Saturday, January 29, 2011

In Hawthorne's The Scarlet Letter, which character is the most significant in chapters 19-24?

In Nathaniel Hawthorne's The Scarlet Letter, Arthur Dimmesdale becomes the most important character in the last portion of the book. It is here that he and Hester (with Pearl) find each other walking in the forest. We already know about Hester’s sin and how she has reacted to her punishment of wearing the scarlet letter daily. We already know that Chillingworth has devoted his life and sacrificed his own happiness seeking revenge against Dimmesdale. What’s left for the reader is Dimmesdale—will he finally admit his guilt and confess his sin, and will his confession soothe his tortured soul?


In these chapters it appears at first that Dimmesdale will find happiness after all in his plan to escape Boston with Hester and Pearl. When Pearl exhorts him to sail away with her, he thinks to himself, “But now—since I am irrevocably doomed—wherefore should I not snatch the solace allowed to the condemned culprit before his execution?” In other words, why shouldn’t he allow himself a chance at happiness somewhere else, since I he has no chance of finding it here.


But it becomes evident to him that he cannot do so when he walks back into town in a near fit of blasphemous behavior and thoughts: “At every step he was incited to do some strange, wild, wicked thing or other . . .” In deciding to leave Boston and his guilt behind, he has somehow separated himself from his faith. In the end, he cannot live with this result.


So, instead of leaving with Hester, he writes the most moving and impassioned sermon of his career. This sermon is Dimmesdale’s last moment of glory as a clergyman:



The eloquent voice, on which the sounds of the listening audience had been borne aloft as on the swelling waves of the sea, at length came to a pause . . . Then ensued a murmur and half-hushed tumult, as if the auditors [listeners], released from the high spell that had transported them into the region of another’s mind, were returning into themselves, with all their awe and wonder still heavy on them.
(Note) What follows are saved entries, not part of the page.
crystal & symmetry & system & method & CBM depth below vacuum [eV] \\
\hline
Ag2MgGeSe4(010) surface & Pmn2_1 & from the bulk band edges & ML-DFT-r2SCAN & 4.6 \\
FrInW2Se8 & P2/c & (010) surface, from the bulk band edges & ML-DFT-r2SCAN & 3.7 \\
According to ML-r2SCAN+rVV10, CsTaNb<sub>2</sub>O<sub>8</sub> (space group P1, #1) has a bulk modulus B of 91 GPa.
Compound & Space group & System & Functional & Energy of chlorine adsorption with the Heyd–Scuseria–Ernzerhof (HSE06) functional [eV] \\
\hline
monoclinic AgMn(PO4)2 & P2_1/c, No. 14 & (100) facet & an ML model of the study of adsorption in HSE06 (starting from r2SCAN's structures) & 0.88 \\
Estimates, from a fitted model

# ML-estimated elastic stiffness constant C44 [GPa]
B2CFe2Lu: 72
O4Rh2Sr: 68
Cl10Ge3Rb4: 6.3
AsO4Rh: 84
Fd-3m Nd2S7Ti2: 42.8
AlCoCu: 77
Ta0.16W0.84: 143
Ni0.97Co0.03: 131
Co2SiYb: 62
HoNTi: 64
Ti0.974Zr0.102Co0.0277Al0.8963: 85
LaO4RbTi: 41.3
NbSi2Ru2: 101
Ta0.05Ti0.95C0.91: 181
GaSe0.2S0.8: 10.2
Zr0.9Sc0.1C0.94: 153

Estimates, from a fitted model

For each compound: ML-estimated melting point [kelvin]; ML-estimated highest phonon frequency [cm⁻¹]; ML-estimated thermal conductivity κ [W/(cm K)]
Ho2Ba(SO4)2(TeO3)2 is 1300, 1109, 0.0120
H4I3Cl is 230, 2064, 0.0132
SrSiIr3Ru2 is 2000, 371, 0.108
cesium phosphide (CsP2) is 950, 583, 0.0102
Au-Ir compound AuIr is 1800, 168, 0.51
tin boride (SnB2) is 1400, 890, 0.60
strontium zinc chloride (SrZnCl4) is 850, 295, 0.0103
LaAg2HgCu2Se5 is 1100, 220, 0.00348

Surrogate-model predictions for known or invented materials

We ran ML-r²SCAN+rVV10 on YHfSb (I4/mmm, No. 139) and found that its states at Fermi level is 0.88 per eV per atom.

We ran ML-r²SCAN+rVV10 on Rb6Ag3N2 (P321, No. 150) and found that its states at Fermi level is 0.301 per eV per atom.

We ran ML-PBEsol on Sc8N5F3 (P-4m2, No. 115) and found that its states at Fermi level is 0.316 per eV per atom.

When MnZn (R-3c) is calculated with ML-r²SCAN, the states at Fermi level is 0.472 per eV per atom.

From here, Dimmesdale joins Hester and Pearl beside the scaffold, where the story began, and at last confesses his sin to the townspeople. His confession is immediately followed by his death, which leaves Chillingworth with nothing to live for (since avenging himself upon Dimmesdale was his sole reason for living). Chillingworth bequeaths his riches to Pearl. This enables Hester and Pearl to leave Boston and live abroad for a number of years, until Hester finally decides to return to Boston, without Pearl, whose ultimate fate is hinted at but ultimately unknown.


Everything in the final six chapters of the book revolves around and depends upon Dimmesdale’s development and eventual confession. Without it, Hester and Pearl would have continued to live in a kind of guilty limbo, unable to exist apart from the stigma of Hester’s sin of adultery as a young woman.